TASK INSTRUCTIONS: Your answer should be every line of the entries that has the string "axis" in it.

Records from a data source
+===+
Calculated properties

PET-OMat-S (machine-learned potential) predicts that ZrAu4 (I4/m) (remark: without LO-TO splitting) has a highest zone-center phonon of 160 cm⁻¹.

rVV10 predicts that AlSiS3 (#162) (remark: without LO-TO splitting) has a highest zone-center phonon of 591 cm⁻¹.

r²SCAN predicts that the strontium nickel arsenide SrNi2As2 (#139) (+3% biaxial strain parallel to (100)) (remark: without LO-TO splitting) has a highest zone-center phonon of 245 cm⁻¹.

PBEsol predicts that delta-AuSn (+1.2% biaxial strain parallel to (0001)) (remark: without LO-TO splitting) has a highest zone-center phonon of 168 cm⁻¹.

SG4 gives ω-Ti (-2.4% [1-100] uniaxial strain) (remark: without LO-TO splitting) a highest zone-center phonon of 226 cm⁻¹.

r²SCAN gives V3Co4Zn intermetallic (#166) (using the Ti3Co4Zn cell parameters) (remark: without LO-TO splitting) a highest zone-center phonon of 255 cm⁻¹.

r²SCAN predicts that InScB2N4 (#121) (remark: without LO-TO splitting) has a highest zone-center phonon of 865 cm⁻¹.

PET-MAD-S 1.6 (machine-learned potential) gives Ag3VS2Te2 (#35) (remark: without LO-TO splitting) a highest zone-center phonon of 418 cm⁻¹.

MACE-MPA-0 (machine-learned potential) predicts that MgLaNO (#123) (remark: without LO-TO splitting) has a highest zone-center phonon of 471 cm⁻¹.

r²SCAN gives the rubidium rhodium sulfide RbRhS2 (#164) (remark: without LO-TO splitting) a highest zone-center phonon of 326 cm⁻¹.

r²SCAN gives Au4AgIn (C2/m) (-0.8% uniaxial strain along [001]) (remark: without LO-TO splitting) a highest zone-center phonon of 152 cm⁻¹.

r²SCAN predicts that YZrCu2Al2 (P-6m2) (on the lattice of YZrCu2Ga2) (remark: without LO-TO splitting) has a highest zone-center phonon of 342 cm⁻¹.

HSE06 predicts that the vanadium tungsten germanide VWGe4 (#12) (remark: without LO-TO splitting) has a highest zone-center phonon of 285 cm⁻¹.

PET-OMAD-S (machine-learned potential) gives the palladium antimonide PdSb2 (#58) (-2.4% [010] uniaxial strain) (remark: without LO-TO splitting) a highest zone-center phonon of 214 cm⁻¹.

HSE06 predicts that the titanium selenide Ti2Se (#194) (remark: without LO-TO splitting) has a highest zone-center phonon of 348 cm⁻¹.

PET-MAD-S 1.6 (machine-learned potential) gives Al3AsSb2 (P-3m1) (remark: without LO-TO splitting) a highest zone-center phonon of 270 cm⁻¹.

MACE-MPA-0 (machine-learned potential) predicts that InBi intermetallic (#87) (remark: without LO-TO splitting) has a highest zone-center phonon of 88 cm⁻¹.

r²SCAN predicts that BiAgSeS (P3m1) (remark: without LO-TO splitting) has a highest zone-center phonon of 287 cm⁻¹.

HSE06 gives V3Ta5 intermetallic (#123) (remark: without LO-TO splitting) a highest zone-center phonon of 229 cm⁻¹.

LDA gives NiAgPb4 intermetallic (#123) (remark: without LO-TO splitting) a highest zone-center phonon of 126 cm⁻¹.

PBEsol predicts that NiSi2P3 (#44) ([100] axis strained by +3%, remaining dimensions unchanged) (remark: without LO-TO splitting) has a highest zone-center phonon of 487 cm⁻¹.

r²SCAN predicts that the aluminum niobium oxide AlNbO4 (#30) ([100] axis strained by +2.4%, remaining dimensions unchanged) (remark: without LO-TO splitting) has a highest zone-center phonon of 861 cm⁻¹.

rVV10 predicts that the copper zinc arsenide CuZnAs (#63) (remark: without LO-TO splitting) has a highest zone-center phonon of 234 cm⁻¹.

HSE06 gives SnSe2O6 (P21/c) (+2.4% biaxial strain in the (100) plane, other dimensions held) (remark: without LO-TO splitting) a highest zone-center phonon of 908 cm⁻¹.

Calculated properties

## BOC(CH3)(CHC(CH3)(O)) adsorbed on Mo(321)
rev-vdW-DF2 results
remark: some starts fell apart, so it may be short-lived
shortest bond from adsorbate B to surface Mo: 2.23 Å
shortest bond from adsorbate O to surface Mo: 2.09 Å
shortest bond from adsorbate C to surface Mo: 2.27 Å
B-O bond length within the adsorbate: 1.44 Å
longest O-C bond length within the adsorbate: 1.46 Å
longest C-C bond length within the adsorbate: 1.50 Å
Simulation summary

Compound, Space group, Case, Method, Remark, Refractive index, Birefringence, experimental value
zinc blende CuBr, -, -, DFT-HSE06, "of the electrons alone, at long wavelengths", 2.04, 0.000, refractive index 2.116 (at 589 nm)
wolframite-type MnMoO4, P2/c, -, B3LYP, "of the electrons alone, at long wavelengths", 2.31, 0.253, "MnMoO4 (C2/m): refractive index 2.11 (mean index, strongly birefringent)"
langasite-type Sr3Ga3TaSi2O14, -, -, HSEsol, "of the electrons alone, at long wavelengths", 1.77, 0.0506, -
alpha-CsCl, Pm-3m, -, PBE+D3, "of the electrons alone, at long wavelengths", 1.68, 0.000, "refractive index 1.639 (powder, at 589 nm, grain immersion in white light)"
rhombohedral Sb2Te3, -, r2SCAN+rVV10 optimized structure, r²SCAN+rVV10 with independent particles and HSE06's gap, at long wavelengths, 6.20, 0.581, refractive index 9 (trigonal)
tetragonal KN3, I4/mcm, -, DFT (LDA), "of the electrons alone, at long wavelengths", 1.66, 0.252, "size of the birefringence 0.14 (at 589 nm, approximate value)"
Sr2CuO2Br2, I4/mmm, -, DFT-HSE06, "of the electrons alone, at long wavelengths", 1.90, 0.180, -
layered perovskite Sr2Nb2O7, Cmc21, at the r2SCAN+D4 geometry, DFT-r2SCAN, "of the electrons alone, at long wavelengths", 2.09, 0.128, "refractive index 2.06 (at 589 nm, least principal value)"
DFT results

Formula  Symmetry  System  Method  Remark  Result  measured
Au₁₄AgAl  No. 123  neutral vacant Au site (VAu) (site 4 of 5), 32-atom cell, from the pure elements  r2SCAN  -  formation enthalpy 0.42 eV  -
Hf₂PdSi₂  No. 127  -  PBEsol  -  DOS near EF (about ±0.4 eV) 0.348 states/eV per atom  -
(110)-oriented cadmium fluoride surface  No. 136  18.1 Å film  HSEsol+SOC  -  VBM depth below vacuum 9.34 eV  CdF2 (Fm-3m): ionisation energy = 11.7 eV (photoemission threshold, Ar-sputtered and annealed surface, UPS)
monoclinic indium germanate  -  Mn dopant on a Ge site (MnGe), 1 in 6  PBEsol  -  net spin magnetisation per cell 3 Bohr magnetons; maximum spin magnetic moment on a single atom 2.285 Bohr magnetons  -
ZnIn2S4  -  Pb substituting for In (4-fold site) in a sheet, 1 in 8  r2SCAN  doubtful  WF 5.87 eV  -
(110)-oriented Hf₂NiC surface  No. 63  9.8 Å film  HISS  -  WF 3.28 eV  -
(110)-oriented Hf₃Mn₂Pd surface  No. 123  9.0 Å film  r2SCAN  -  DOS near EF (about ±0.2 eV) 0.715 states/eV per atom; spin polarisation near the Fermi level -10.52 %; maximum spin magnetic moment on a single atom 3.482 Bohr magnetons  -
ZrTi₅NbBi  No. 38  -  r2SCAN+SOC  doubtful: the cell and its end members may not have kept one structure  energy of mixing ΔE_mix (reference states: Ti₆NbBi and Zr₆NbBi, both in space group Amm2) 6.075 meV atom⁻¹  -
+===+
COMPLETED TASK:
PBEsol predicts that NiSi2P3 (#44) ([100] axis strained by +3%, remaining dimensions unchanged) (remark: without LO-TO splitting) has a highest zone-center phonon of 487 cm⁻¹.
r²SCAN predicts that the aluminum niobium oxide AlNbO4 (#30) ([100] axis strained by +2.4%, remaining dimensions unchanged) (remark: without LO-TO splitting) has a highest zone-center phonon of 861 cm⁻¹.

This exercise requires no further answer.